Story of Seasons: A Wonderful Life is supposedly a laid-back farming sim remake, but it reminded me how hard games used to be.
What is it? A classic farm sim remake with a slower pace
Release date June 27, 2023
Expect to pay $50/£35
Developer Marvelous Inc
Publisher Xseed Games
Reviewed on Nvidia RTX 2070 Super, 32GB RAM, Intel i7 8700K
Steam Deck Unverified
Link Official site
As I stand in a field of 36 wilted turnips, the seeds for which cost most of my savings, my farmer's eyes are pinched in a pained expression because I've not eaten in days. I won't have the cash for new turnip seeds until next week because my cow, unbeknownst to me, hasn't eaten recently either, and she's producing poor quality milk I can barely sell for a pittance.
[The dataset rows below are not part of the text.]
C 0.444 -10.234 7.565
C 4.005 -10.242 7.557
C 7.566 -10.236 7.563
C 2.224 -8.459 7.561
C 5.789 -8.459 7.558
C 9.345 -8.456 7.565
C 0.441 -6.675 7.561
C 4.007 -6.677 7.56
C 7.572 -6.675 7.557
C 2.223 -4.893 7.56
C 5.789 -4.894 7.561
C 9.337 -4.894 7.557
C 0.44 -3.11 7.558
C 4.005 -3.111 7.561
C 7.564 -3.113 7.565
C 2.224 -1.328 7.557
C 5.786 -1.335 7.565
C 9.343 -1.334 7.563
C 3.117 -9.361 8.438
C 4.903 -7.572 8.44
C 3.115 -5.785 8.448
C 6.691 -5.787 8.438
C 10.218 -5.782 8.438
C 1.327 -3.997 8.44
C 3.113 -2.208 8.438
C 6.677 -9.347 8.452
C 10.234 -9.344 8.454
C 1.334 -7.565 8.451
C 8.457 -7.567 8.451
C 4.896 -4.004 8.451
C 8.453 -4.002 8.451
C 6.675 -2.225 8.454
C 10.232 -2.222 8.452
C 1.333 -0.443 8.451
C 4.897 -0.447 8.451
C 8.455 -0.445 8.453
C 2.224 -10.238 9.34
C 5.789 -10.241 9.34
C 9.345 -10.234 9.343
C 0.446 -8.454 9.345
C 4.008 -8.488 9.31
C 7.571 -8.459 9.34
C 2.226 -6.673 9.333
C 5.819 -6.678 9.31
C 9.341 -6.675 9.34
C 0.411 -4.892 9.311
C 4.003 -4.896 9.333
C 7.568 -4.894 9.34
C 2.222 -3.081 9.311
C 5.784 -3.115 9.345
C 9.338 -3.11 9.34
C 0.44 -1.328 9.34
C 4.005 -1.332 9.34
C 7.564 -1.335 9.343
C 4.903 -9.359 10.227
C 1.334 -9.348 10.234
C 8.457 -9.348 10.232
C 3.132 -7.608 10.191
C 6.689 -7.572 10.227
C 10.231 -7.565 10.234
C 1.291 -5.767 10.191
C 4.938 -5.802 10.191
C 8.455 -5.785 10.232
C 3.098 -3.961 10.191
C 6.678 -4.004 10.234
C 10.22 -3.997 10.227
C 1.327 -2.21 10.227
C 4.895 -2.222 10.234
C 8.453 -2.222 10.232
C 3.115 -0.445 10.232
C 6.678 -0.447 10.232
C 10.231 -0.443 10.232

A periodic cell (C215Ru, charge +1, net moment 1 μB), relaxed in HSE06:
216
Lattice="0 0 10.6793 0 -10.6793 0 10.6793 0 0" pbc="T T T"
C 4.177 -6.83 0.289
C 2.052 -4.739 0.29
C 0.441 -10.238 0.445
C 4.007 -10.239 0.443
C 7.572 -10.242 0.444
C 2.224 -8.467 0.448
C 5.822 -8.489 0.439
C 9.34 -8.46 0.444
C 0.424 -6.675 0.444
C 7.571 -6.678 0.442
C 5.806 -4.894 0.444
C 9.338 -4.892 0.442
C 0.408 -3.08 0.439
C 4.006 -3.102 0.448
C 7.569 -3.109 0.444
C 2.222 -1.331 0.443
C 5.789 -1.331 0.445
C 9.337 -1.327 0.444
C 3.115 -9.352 1.335
C 6.692 -9.361 1.334
C 10.217 -9.361 1.336
C 1.284 -7.609 1.347
C 4.946 -7.609 1.323
C 8.454 -7.568 1.335
Ru 3.115 -5.785 1.335
C 6.687 -5.785 1.335
C 10.222 -5.785 1.335
C 1.284 -3.96 1.323
C 4.946 -3.96 1.347
C 8.455 -4.001 1.335
C 3.115 -2.218 1.335
C 6.692 -2.208 1.336
C 10.217 -2.208 1.334
C 1.332 -0.445 1.335
C 4.897 -0.445 1.335
C 8.455 -0.445 1.335
C 2.222 -10.239 2.227
C 5.789 -10.238 2.225
C 9.337 -10.242 2.226
C 0.408 -8.489 2.231
C 4.006 -8.467 2.221
C 7.569 -8.46 2.226
C 5.806 -6.675 2.226
C 9.338 -6.678 2.228
C 0.424 -4.894 2.226
C 7.571 -4.892 2.228
C 2.224 -3.102 2.221
C 5.822 -3.08 2.231
C 9.34 -3.109 2.226
C 0.441 -1.331 2.225
C 4.007 -1.331 2.227
C 7.572 -1.327 2.226
C 2.052 -6.83 2.38
C 4.177 -4.739 2.38
C 1.326 -9.358 3.121
C 4.897 -9.348 3.116
C 8.453 -9.349 3.118
C 6.682 -7.568 3.118
C 10.217 -7.573 3.123
C 8.454 -5.785 3.119
C 6.692 -3.996 3.123
C 10.227 -4.002 3.118
C 1.333 -2.221 3.116
C 4.903 -2.211 3.121
C 8.456 -2.221 3.118
C 3.115 -0.445 3.117
C 6.678 -0.443 3.117
C 10.231 -0.447 3.117
C 3.107 -7.6 3.15
C 1.284 -5.797 3.159
C 4.946 -5.773 3.159
C 3.123 -3.969 3.15
C 0.44 -10.241 4.01
C 4.005 -10.237 4.008
C 7.564 -10.235 4.007
C 2.218 -8.483 4.034
C 5.786 -8.455 4.005
C 9.337 -8.46 4.011
C 0.407 -6.68 4.039
C 4.006 -6.671 4.017
C 7.569 -6.676 4.01
C 2.224 -4.898 4.017
C 5.822 -4.889 4.039
C 9.34 -4.894 4.01
C 0.444 -3.115 4.005
C 4.011 -3.086 4.034
C 7.572 -3.109 4.011
C 2.224 -1.332 4.008
C 5.789 -1.329 4.01
C 9.345 -1.335 4.007
C 3.114 -9.358 4.908
C 6.675 -9.345 4.895
C 10.232 -9.348 4.898
C 1.326 -7.571 4.909
C 4.897 -7.566 4.899
C 8.453 -7.568 4.899
C 3.115 -5.785 4.902
C 6.692 -5.783 4.912
C 10.217 -5.786 4.912
C 1.333 -4.003 4.899
C 4.903 -3.998 4.909
C 8.456 -4.002 4.899
C 3.116 -2.212 4.908
C 6.677 -2.222 4.898
C 10.234 -2.224 4.895
C 1.333 -0.447 4.898
C 4.897 -0.443 4.898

Life in Stardew Valley is never this dire.
A Wonderful Life is a remake of the 2004 Harvest Moon with the same subtitle, and begins as all the modern farm sims inspired by the series still do, with a young adult from the city moving out to the countryside to take over a family farm and build friendships, a family, and profit. It immediately puts other recent Story of Seasons PC releases to shame with cute, higher quality graphics, though it does sand the edges off old character designs more than I'd like.
It comes with modern improvements like:
- Movement controls that don't make me want to scream
- A choice of pronouns
- Eight total marriage candidates mashed together from the "boy" and later "girl" versions of the original release
- The imminently important ability to leap over fences instead of walking around them
What it doesn't modernize is the stubborn opacity of the original, a game that was meant to come with a printed "How To Play" manual tucked in its box which I suspect also glossed over the same details as the in-game tips menu. This quality of A Wonderful Life nearly frustrated me into giving up the farm until, like a city kid finding romance in the valley, it won over my begrudging affection for its idiosyncrasies.
The basic tenants of A Wonderful Life will be familiar to modern farm life sim players: Each morning I wake up around 6 am, cuddle each of my chickens, milk the cows, let all the animals outside into the pasture, spend about half my day's stamina watering crops, and then decide whether I'll use my afternoon to deliver gifts to increase my friendship with the locals, go fishing, or dig up relics in the archeology site.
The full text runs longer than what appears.